The rest of our main characters all seemed to be struggling with different versions of a similar problem, how to fix or create the relationships that they want to have. Moira was upset that her connection with Oliver had waned. Thea seems to have a bit of a thing for Tommy, and Tommy has convinced himself that Laurel is the only person that can make him happy. What strikes me, though, is that none of them can see that their perspective on those relationships is flawed. Moira and Oliver are secretly at odds with each other in their ultimate goals. Thea doesn't see how wrong Tommy is for her, and Tommy doesn't see how far out of his league Laurel is. Ya know, I'm starting to really like the way the writers are creating these complicated interpersonal dynamics.
Fringe, Grimm, and Castle alum Currie Graham played King.
I loved Oliver and Diggle doing some Highlander-esqe training at the beginning of the episode.
They mentioned Scott Morgan as the next target, although they quickly switched to the Royal Flush Gang. Maybe we'll see him in the next episode.
Daddy appearing in the cave to tell Oliver that he was failing was sooo Lost.
For the first time, there was some real family interaction between Moira, Thea, and Oliver. I really liked that scene of the three of them laughing and joking. It was another good step in the right direction for the show.

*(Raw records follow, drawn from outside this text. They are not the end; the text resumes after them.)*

Simulation summary

NdScTe<sub>3</sub> (Pnma)
functional: r2SCAN+rVV10
phonon mean-free-path at a normalised accumulated thermal conductivity of 0.5 at 300 K (Peierls–Boltzmann equation, r²SCAN): 10.3 nm
proportion of heat-carrying phonon scattering due to four-phonon interactions in an r2SCAN BTE calculation at 300 K: 8.2 %

BS (P6<sub>3</sub>/mmc)
functional: r2SCAN+rVV10
phonon mean-free-path at a normalised accumulated thermal conductivity of 0.5 at 300 K (Peierls–Boltzmann equation, r²SCAN): 284.5 nm
lattice contribution to the thermal conductivity at 300 K (directional average, single isotope per element, r2SCAN + BTE): 180.87 W/mK
proportion of heat-carrying phonon scattering due to four-phonon interactions in an r2SCAN BTE calculation at 300 K: 1.8 %

Hf<sub>3</sub>RhO (Cmcm)
functional: r²SCAN
phonon mean-free-path at a normalised accumulated thermal conductivity of 0.5 at 300 K (Peierls–Boltzmann equation, r²SCAN): 24.5 nm
proportion of heat-carrying phonon scattering due to four-phonon interactions in an r2SCAN BTE calculation at 300 K: 6.1 %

The interactions between Diggle and Oliver are making a difference in how I'm seeing Oliver as a character.
We finally had a cool arrow gadget.
They got that gala planned and set up awfully fast.

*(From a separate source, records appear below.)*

BeCu2PbSe4 in Ama2 / r²SCAN / cell parameter a 7.945 Å / lattice constant b 7.975 Å / c 11.38 Å / mass per unit volume 6.071 g cm⁻³ / mean NN distance 2.363 Å / distance from selenium to the closest atom in its first coordination shell 2.267 Å
TaNb<sub>2</sub>SiC<sub>4</sub> in P3m1, No. 156, P3m1 configuration, 20% heteroatomic pairs / SevenNet-l3i5 (machine-learned potential) / total energy with respect to the P3m1 configuration with 40% unlike-atom pairs -14.59 meV per atom
CdAl2O4 in Imma, on the lattice of CdFe2O4 / GGA-PBEsol / B<sub>0</sub> 138 GPa
BaPb<sub>3</sub> in Pm-3m, No. 221 / mBEEF (remark: doubtful) / density of states within about 0.2 eV of the Fermi energy 0.383 states/eV per atom / mean carrier speed at the Fermi energy 4.455 10⁵ m/s
WTaSSe<sub>3</sub> in C2/m, No. 12 / HSE06+D3(BJ) / calculated VBM–CBM gap 0.00 eV
coesite (SiO2) in C2/c, +2% biaxial strain in the (100) plane, other dimensions held / r²SCAN / calculated VBM–CBM gap 6.27 eV; vs measured: SiO2 (P3221): optical gap = 8.5 eV (the onset of absorption, not the exciton's peak, at 80 K, by optical absorption, on a single crystal)
Cu3InS6 in Cmmm / MACE-MPA-0 (machine-learned potential) (remark: doubtful: it relaxed to a cell whose proportions differ from the given one's by over 8%; without LO-TO splitting) / highest optical phonon frequency at Γ 402 cm-1
Cd<sub>3</sub>Hg<sub>2</sub>ZnSe<sub>6</sub> in P3m1, No. 156, at the lattice parameters of Cd<sub>3</sub>Hg<sub>2</sub>ZnS<sub>6</sub> / HSEsol / calculated VBM–CBM gap 0.88 eV
GeF<sub>4</sub> in C2/c, No. 15 / DFT-LDA / effective mass of electrons 0.64 m₀
Ag<sub>3</sub>TeO<sub>3</sub>F<sub>3</sub> in R3, No. 146 / r²SCAN / calculated smallest direct gap 0.502 eV
Au2CuIn4 in R-3m / r2SCAN+rVV10 / volume 21.5 Å3/atom
V<sub>10</sub>NbW in P2/m, No. 10 / HSEsol (remark: doubtful: it includes the strain energy of another functional's geometry) / energy relative to the C2/m ordering -3.261 meV per atom
TiSn3S8 in R-3m / MACE-MPA-0 (machine-learned potential) / second-order elastic constant C<sub>44</sub> 22.89 GPa / Poisson's ratio (Voigt–Reuss–Hill average) 0.267 / polycrystalline P-wave velocity 4.580 km/s / transverse acoustic velocity v<sub>T</sub> in polycrystalline form 2.583 km/s / Debye temperature derived from elastic moduli 301.1 K
C<sub>8</sub>H<sub>7</sub>BrO<sub>2</sub> in P-1, No. 2 / r2SCAN+D3(BJ) (remark: doubtful) / direction-averaged hole mass m<sub>h</sub> (harmonic mean) 3.416 m₀
Cd<sub>2</sub>GeSiN<sub>4</sub> in I-42m, No. 121 / PET-OMat-S (machine-learned potential) / B<sub>0</sub> 153 GPa
CaTiSeO6 in P312, on the lattice of CaGeSeO6 / DD-PBE0 / calculated VBM–CBM gap 4.56 eV
C7H9N in Fdd2, at 1 GPa / PET-OMat-S+D3(BJ) (machine-learned potential) / volume 8.4 Å3/atom; vs measured: C7H9N (Fdd2) at ambient pressure: volume = 9.48 Å³/atom (120 K, diffraction)
Ca<sub>2</sub>ZnGe in Fm-3m, No. 225, at the lattice parameters of Ca<sub>2</sub>ZnSn / GGA-PBEsol / Hill-averaged shear modulus G<sub>H</sub> 25.80 GPa / E<sub>VRH</sub> 59.08 GPa / second-order elastic constant C<sub>11</sub> 60.97 GPa / second-order elastic constant C<sub>12</sub> 11.11 GPa / second-order elastic constant C<sub>44</sub> 26.40 GPa / Poisson's ratio (Voigt–Reuss–Hill average) 0.145
BeHg<sub>2</sub>ZnTe<sub>4</sub> in R3m, No. 160 / MACE-MPA-0 (machine-learned potential) (remark: without LO-TO splitting) / highest optical phonon frequency at Γ 442 cm-1
Ta<sub>3</sub>MoCo<sub>2</sub>Cu<sub>2</sub> in P4mm, No. 99 / SevenNet-l3i5 (machine-learned potential) / B<sub>0</sub> 194 GPa
MoMnIrGe in F-43m, +2% uniaxial strain along [001] / GGA-PBEsol (remark: doubtful) / net spin moment 0.53 Bohr magnetons per atom
MgZr<sub>4</sub>N<sub>5</sub> in Immm, No. 71 / r²SCAN / cell parameter a 3.228 Å / lattice constant b 4.534 Å / c 16.09 Å / mass per unit volume 6.476 g cm⁻³ / mean NN distance 2.264 Å / distance from magnesium to the closest atom in its first coordination shell 2.267 Å
Hf2Zr2C3O in R-3m / MACE-MPA-0 (machine-learned potential) / B<sub>0</sub> 259 GPa
Ca<sub>2</sub>LaBiO<sub>6</sub> in C2/m, No. 12 / r2SCANh / calculated smallest direct gap 3.080 eV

Okay, so maybe Tommy's not so bad.
Daddy Queen's notebook was written in invisible ink activated by heat, so I was right! I feel so vindicated!
Felicity: "I should add personal internet researcher for Oliver Queen to my job title. (pause) Happily, I mean."
Dig: "There's more than one way to save this city."
Oliver: "Not for me. Crime happens in this city every day. What do you want me to do? Stop all of it?"
Dig: "Sounds like you have a narrow definition of being a hero."
Oliver: "I'm not a hero."
Laurel: "He's not interested in throwing us a fund raiser. What he wants to have is the first annual attempt to get back into my pants gala."
Carter: "... and the next, there's an agent trying to make me the next Doctor Oz."
Oliver: "Why would he want you to be a wizard?"
Thea: "For all our sakes, start reading US Weekly."
Thea, Dig, and Felicity have most of the best lines, but Laurel and Oliver have a few good ones too.
I'm finally confident that the show is headed in the right direction. I liked this one more than the last few. I feel that the characters are finally coalescing, and the relationships are beginning to gel.
3 and 1/2 out of 4 Playing card hockey masks.